Crow’s Nest: Love summer
By Daniel Barringer, Preserve Manager.
I do love summer—despite the heat, humidity, insects, and poison ivy. This is the time of year for easy living: it’s getting light when I wake up, I don’t have to spend time bundling into many layers of clothing, and as we enter August the nights are starting to cool down. Plus, the colors, sounds, smells, and taste (fresh fruit and vegetables)—summer is good. Above, partridge-pea (Chamaecrista fasciculata) is a native annual in the seed mix we used in the crop buffer plantings.
Above, the wildflower blazing-star (Liatris spicata) is in bloom sporadically in our northern meadows. Below, a monarch on narrow-leaf mountain mint (Pycnanthemum tenuifolium); the orange in the background is dodder (Cuscuta sp.). This is a meadow that we burned this spring.
Above, an outstanding grove of black gum (Nyssa sylvatica) grows along the spring ditch (as it is locally known, but is actually a year-round stream) and also towers above the tiny library. Below, that black gum is beginning to show some of the fall color for which is is known and loved.
Below: I planted annual sunflowers in the stump of the huge ash tree we took down this year on Harmonyville Road.
Above, the view from the Chief’s Grove at Crow’s Nest Preserve. Meadow in the foreground, corn fields beyond, woods on the surrounding hills. Below, Cardinal flower (Lobelia cardinalis) in bloom along the Creek Trail.
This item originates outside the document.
Experiment gives Sb2Te3 (R-3m) a volume of 31.97 Å³/atom (302 K, diffraction). rhombohedral Sb2Te3 [R-3m] (no spin) was studied in r2SCAN+rVV10, where its volume equals 32.8 Å³/atom. Cu3Cd2Mn3Tc8O24 [Pm-3] was studied in r2SCAN+U (remark: the magnetic order is undecided), where its largest atomic moment equals 4.07 μB, its magnetisation equals 0.16 T and its lead of parallel spins over the best other order equals -169 meV per magnetic atom. CuAl2PN4 [Pc] was studied in r2SCAN meta-GGA, where its volume equals 10.0 Å³/atom. Within r2SCAN meta-GGA, CoPd5Pb2Bi2Se4 [C2, monoclinic] is found to have a formation energy of -0.36 eV/atom. Within r2SCAN meta-GGA, Pd3S2 [R32] is found to have a volume of 17.2 Å³/atom. ScBe4C2N [R-3m, rhombohedral] was studied in r2SCAN meta-GGA, where its magnetic moment equals 0.00 μB/atom. Fe2GaCrO6 [Cm, monoclinic] was studied in r2SCAN+U, where its lead of parallel spins over the best other order equals -145 meV per magnetic atom. Experimentally, InP (F-43m) has a density of 4.78 g/cm³ (zincblende) and a cohesive energy of 3.48 eV per atom. InP was studied in r2SCAN+rVV10, where its density equals 4.75 g/cm³ and its cohesive energy equals 3.45 eV/atom. Cu2NbO4F [C2, monoclinic] was studied in r2SCAN meta-GGA, where its largest atomic moment equals 0.62 μB and its lead of parallel spins over the best other order equals -46 meV per magnetic atom. Within r2SCAN meta-GGA, NbCu4 [P63/mmc, hexagonal] is found to have a magnetic moment of 0.00 μB/atom. NaVO(AsO4) [P21/c, monoclinic] was studied in r2SCAN+U, where its magnetic moment equals 0.00 μB/atom. Ca3LaAlAs4 [P-6m2, hexagonal] was studied in r2SCAN meta-GGA, where its magnetic moment equals 0.00 μB/atom. Within r2SCAN meta-GGA, AlB3C3 [R-3c, rhombohedral] is found to have a magnetic moment of 0.00 μB/atom. CeScCdH7 [C2/m] was studied in r2SCAN meta-GGA (remark: the magnetic order is undecided), where its largest atomic moment equals 0.72 μB, its magnetisation equals 0.10 T and its size of the spin polarisation at Fermi level equals 91 %. Within DFT (PBEsol), Nb4Fe2Ge [P6/mmm, hexagonal] is found to have a calculated band gap of 0.00 eV. Within r2SCAN+U, BaU2O6 [P4/mmm] is found to have a formation energy of -3.52 eV/atom. Within r2SCAN meta-GGA, Sc4PdPt [Pmc21, orthorhombic] is found to have a volume of 20.4 Å³/atom. In experiments on AlF3 (R-3c), the cohesive energy is 2067.5 kJ/mol (298.15 K, enthalpy of atomisation at 298 K). In experiments on AlF3 (trigonal, R-3c), the density is 3.1 g/cm³. Within r2SCAN meta-GGA, AlF3 [R3m, rhombohedral] is found to have a density of 2.64 g/cm³ and a cohesive energy of 5.18 eV/atom. Within r2SCAN+rVV10, MnC6S [Amm2] is found to have a density of 2.46 g/cm³, an energy above competing phases of 126 meV/atom, a cohesive energy of 6.75 eV/atom and a states at Fermi level of 0.00 per eV per atom. Within PBEsol+DMFT at 600 K with a fixed double counting, Ni2Pd9AlTe2 [P4/mmm] (double counting: fixed, bands: pbesol, kelvin: 600) is found to have a magnetic ions' share of the states at the poorer edge of the gap by DMFT, taken as 0 if there is no gap or a wide band sets it of 0.00 %. MgRu2Te5 [Pmn21, orthorhombic] was studied in r2SCAN+rVV10, where its formation energy equals -0.52 eV/atom. NiVO3 [Cc, monoclinic] was studied in r2SCAN+U, where its magnetic moment equals 0.00 μB/atom. HfTi2C3 [Immm] was studied in r2SCAN meta-GGA, where its resistivity at 300 K equals 15.3 μΩ cm. Fe9(OH)27·5H2O [P1, triclinic] was studied in r2SCAN+U+rVV10, where its density equals 2.82 g/cm³ and its energy above competing phases equals 46 meV/atom. Within r2SCAN meta-GGA, MnAl4 [Im-3m, cubic] is found to have a volume of 17.9 Å³/atom. Experimentally, KAlH4 (Pnma) has a density of 1.24 g/cm³. Within r2SCAN meta-GGA, α-KAlH4 is found to have a density of 1.28 g/cm³ and a cohesive energy of 2.57 eV/atom. Within r2SCAN meta-GGA, KAl2TaO6 [Pna21, orthorhombic] (non-spin-polarized) is found to have a density of 4.79 g/cm³ and a cohesive energy of 6.35 eV/atom. Mn2VS3 [Pbcm, orthorhombic] was studied in r2SCAN+rVV10, where its density equals 4.35 g/cm³, its energy above competing phases equals 3 meV/atom and its cohesive energy equals 4.69 eV/atom. a VP(1 0 5) slab [I41md, tetragonal] was studied in r2SCAN meta-GGA, where its surface energy equals 2.26 J/m2. In the lab, Hg0.25Cd0.75Te (alloy, F-43m) shows an optical gap of 1.03 eV (film, electrodeposited, annealed at 300 C, optical absorption). Within r2SCAN+rVV10, ordered Hg0.25Cd0.75Te [P-43m, cubic] is found to have a calculated least direct gap of 0.69 eV. V2NiH6 [Immm, orthorhombic] was studied in r2SCAN meta-GGA, where its magnetic moment equals 0.00 μB/atom. HfFe3As4 [P-3m1, trigonal] was studied in r2SCAN+rVV10, where its magnetic moment equals 0.00 μB/atom.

You don’t have to walk far to enjoy nature at the preserve. Wild bergamot (Monarda fistulosa) is blooming at the entrance to the parking lot. I think that was among the flowers that the camp kids planted using seed balls. Below, cut-leaf coneflower (Rudbeckia laciniata) is planted around the sign. This has been a particularly good year for this species; some years I’ve been disappointed by how short was its bloom time and how scraggly it looked the rest of the season. This year must have been a bit drier and it has been thriving. On the post is Virginia creeper (Parthenocissus quinquifolia) which came up on its own. In fact when the first post rotted away and this one was dug in to replace it, the Virginia creeper immediately resumed growing on the new one.
Finally, one more plant I love, garden phlox (Phlox paniculata, which is also a native species) growing in an area I left wild along the road near our house.